### Instructions to follow
Report only how many lines of the entries below contain the string "from".

------------------------------

When the (100) facet of lithium gadolinium oxide LiGdO2 in Pnma (film thickness 11.3 Å) is calculated with DFT (PBEsol), the mean distance to the nearest neighbour is 1.966 Å, the distance between the film's outermost nuclei is 10.07 Å and the shortest distance between two atoms is 1.847 Å.
We ran r2SCAN+rVV10 on molybdenum at the ruthenium position in rutile RuO2 (1 of 8 replaced) and found that its substitution energy is -2.62 eV.
When iodine at the selenium position (site 4 of 4) in ordered Hf0.5Zr0.5SSe in P3m1 (1 of 16 replaced) is calculated with v2-sregTM (remark: doubtful: the moment doesn't fit the electron count, so bands are partly filled on this k-mesh), the net spin moment of the cell is 0.699 μB and the largest spin moment on one atom is 0.052 μB.
We ran DFT (PBEsol) on copper at the cadmium position (site 2 of 2) in Cd2B2O5 in P-1 (1 of 8 replaced) and found that its net spin moment of the cell is 1 μB and its largest spin moment on one atom is 0.643 μB.
When ordered Pt3Al0.25Ga0.75 in P-42m is calculated with MACE-MPA-0 (machine-learned potential), the highest zone-centre vibration of the computed cell is 316.4 cm⁻¹ and the energy of mixing from Pt3Al and Pt3Ga in the I4/mcm structure is 0.454 meV/atom.
We ran DFT (PBEsol) on neutral antisite aluminum on the gallium sublattice in beryllium gallium aluminum telluride BeGaAlTe4 in I-4 (35-atom supercell, referenced to the pure elements) and found that its defect formation energy is -0.25 eV.
We ran DFT (PBEsol) on Mg substituting for Ba in cubic BaZrO3 in Pm-3m (1 in 8) and found that its substitution energy is 2.47 eV.
We ran rVV10 on SnB2O3F2 in P31m and found that its computed band gap is 4.46 eV. As measured, SnB2O3F2 (P31m) has a band gap of 5.1 eV (powder, UV-vis reflectance).
We ran SOGGA11 on vanadium at the tungsten position (next to 3 S and 3 Te) in ordered TaWS3.5Te0.5 in P3m1 (1 of 8 replaced) (remark: doubtful: the cells may differ in a second way, such as a distortion that only some of them made, so their differences needn't come from the stated change) and found that its density of states within about 0.4 eV of the Fermi level is 0.441 states/eV per atom.
We ran DFT (PBEsol) on oxygen at the nitrogen position (site 3 of 3) in hafnium molybdenum nitride Hf2MoN3 in P-6m2 (1 of 24 replaced) and found that its density of states within about 0.4 eV of the Fermi level is 0.512 states/eV per atom.
We ran r2SCAN meta-GGA on the (110) facet of Mg-Zr-Ti compound Mg2Zr2Ti in I4/mmm (film thickness 4.3 Å) and found that its density of states within about 0.2 eV of the Fermi level is 1.169 states/eV per atom.
We ran vdW-DF-C09 on SnHfLi4Na4O8 in P-1 (remark: doubtful) and found that its hole mass (harmonic mean over directions) is 1.436 m_e.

------------------------------

### Task answer
2